* [Problem requirements]:
Decide whether each statement below agrees with the forum thread on filter design scripts, answering yes or no and quoting the exact words of the thread that settle it.
1. The IIR filters stop at the 3rd order.
2. Classes can be generated for integer calculation.
3. Bug reports are unwelcome.

* [Exercise passage]:

☆ ☆ ☆ ☆ ☆ ☆ ☆

I did some filter design scripts  :smiley-sweat: which could come in handy for (y)our measurements.
It covers for now some IIR filters with Butterworth, Chebyshev, Bessel characteristics (1st order and up to an exaggerate 5th order). Furthermore you will find Resonance and Proportional Integral filters. All pass types are present (low, high, band, stop, all). It will generate classes for floating point or integer calculation.

if you are interested check it out here: http://www.schwietering.com/jayduino/filtuino/

Comments and bug reports are welcome. If you find them useful, drop me a line, so I just know that I did something useful for others  ;)


Nice work, bit for those not familiar with this theory (like myself) could you provide links to some background info, or provide a playground article?
Rob Tillaart

Nederlandse sectie - http://arduino.cc/forum/index.php/board,77.0.html -
(Please do not PM for private consultancy)


Nice work, bit for those not familiar with this theory (like myself) could you provide links to some background info, or provide a playground article?

☆ ☆ ☆ ☆ ☆ ☆ ☆

* [Extracted data]:
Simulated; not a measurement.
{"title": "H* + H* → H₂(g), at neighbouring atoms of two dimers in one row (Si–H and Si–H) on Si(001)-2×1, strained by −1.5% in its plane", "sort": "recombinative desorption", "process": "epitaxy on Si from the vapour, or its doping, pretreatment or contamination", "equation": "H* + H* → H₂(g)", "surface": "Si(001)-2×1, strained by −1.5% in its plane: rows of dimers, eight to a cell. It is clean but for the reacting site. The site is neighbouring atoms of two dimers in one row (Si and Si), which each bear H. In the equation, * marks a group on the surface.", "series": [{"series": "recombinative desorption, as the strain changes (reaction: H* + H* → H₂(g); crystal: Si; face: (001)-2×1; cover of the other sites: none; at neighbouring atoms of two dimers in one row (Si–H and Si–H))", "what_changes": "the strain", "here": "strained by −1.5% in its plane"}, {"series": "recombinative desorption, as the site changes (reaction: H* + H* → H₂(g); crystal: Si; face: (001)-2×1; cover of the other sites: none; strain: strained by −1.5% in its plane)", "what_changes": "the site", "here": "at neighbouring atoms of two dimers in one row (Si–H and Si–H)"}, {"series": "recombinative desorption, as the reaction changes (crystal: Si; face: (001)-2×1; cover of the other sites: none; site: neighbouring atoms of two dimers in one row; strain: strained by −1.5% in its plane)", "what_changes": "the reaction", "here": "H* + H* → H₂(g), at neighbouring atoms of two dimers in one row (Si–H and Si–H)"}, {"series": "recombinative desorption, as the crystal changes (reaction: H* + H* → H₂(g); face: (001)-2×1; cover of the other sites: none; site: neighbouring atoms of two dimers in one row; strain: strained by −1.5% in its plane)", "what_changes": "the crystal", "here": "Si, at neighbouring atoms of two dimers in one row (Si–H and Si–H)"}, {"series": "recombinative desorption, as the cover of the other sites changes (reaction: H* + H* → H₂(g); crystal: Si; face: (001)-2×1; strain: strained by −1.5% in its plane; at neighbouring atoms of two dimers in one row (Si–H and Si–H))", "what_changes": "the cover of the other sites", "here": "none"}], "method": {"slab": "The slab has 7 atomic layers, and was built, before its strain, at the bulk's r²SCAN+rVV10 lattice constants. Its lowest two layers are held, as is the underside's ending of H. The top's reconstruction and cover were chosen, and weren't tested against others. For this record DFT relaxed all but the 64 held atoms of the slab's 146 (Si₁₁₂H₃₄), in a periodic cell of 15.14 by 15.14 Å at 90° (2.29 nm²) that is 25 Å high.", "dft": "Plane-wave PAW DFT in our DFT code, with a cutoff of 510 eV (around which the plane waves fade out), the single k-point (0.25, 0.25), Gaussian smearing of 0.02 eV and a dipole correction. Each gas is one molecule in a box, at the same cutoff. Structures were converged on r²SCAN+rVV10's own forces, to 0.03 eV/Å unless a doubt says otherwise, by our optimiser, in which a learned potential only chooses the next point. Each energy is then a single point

☆ ☆ ☆ ☆ ☆ ☆ ☆

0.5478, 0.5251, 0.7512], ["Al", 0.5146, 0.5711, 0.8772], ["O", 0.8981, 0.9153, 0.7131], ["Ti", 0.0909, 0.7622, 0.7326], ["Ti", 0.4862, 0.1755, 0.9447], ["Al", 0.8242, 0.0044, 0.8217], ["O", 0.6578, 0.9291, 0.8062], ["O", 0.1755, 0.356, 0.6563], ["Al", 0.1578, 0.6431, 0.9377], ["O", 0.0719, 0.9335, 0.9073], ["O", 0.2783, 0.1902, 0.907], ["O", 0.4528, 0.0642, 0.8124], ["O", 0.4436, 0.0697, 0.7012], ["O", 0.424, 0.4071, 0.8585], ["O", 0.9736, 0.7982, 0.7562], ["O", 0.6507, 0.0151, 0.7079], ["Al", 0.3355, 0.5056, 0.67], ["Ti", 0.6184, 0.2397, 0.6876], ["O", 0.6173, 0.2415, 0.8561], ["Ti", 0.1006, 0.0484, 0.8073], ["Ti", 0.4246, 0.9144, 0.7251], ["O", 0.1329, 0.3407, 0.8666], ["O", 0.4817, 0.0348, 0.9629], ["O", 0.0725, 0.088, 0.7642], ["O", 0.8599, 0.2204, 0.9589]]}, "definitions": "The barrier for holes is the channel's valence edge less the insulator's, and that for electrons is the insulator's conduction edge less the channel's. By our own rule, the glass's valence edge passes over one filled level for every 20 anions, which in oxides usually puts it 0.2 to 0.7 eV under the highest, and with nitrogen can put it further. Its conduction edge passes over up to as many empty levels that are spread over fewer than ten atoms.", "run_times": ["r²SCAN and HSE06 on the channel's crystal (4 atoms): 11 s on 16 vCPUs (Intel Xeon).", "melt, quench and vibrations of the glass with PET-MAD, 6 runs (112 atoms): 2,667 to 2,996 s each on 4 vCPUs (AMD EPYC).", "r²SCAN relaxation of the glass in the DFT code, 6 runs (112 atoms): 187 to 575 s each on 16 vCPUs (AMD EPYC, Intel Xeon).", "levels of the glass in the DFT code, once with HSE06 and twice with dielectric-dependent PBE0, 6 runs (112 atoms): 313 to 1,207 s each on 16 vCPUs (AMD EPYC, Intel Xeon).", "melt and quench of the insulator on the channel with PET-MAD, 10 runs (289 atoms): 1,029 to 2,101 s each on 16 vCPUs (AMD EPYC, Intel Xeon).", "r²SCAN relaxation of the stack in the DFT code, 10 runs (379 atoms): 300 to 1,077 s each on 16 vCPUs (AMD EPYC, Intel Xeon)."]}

☆ ☆ ☆ ☆ ☆ ☆ ☆

* [The completed task]:
1. No: "1st order and up to an exaggerate 5th order"
2. Yes: "It will generate classes for floating point or integer calculation."
3. No: "Comments and bug reports are welcome."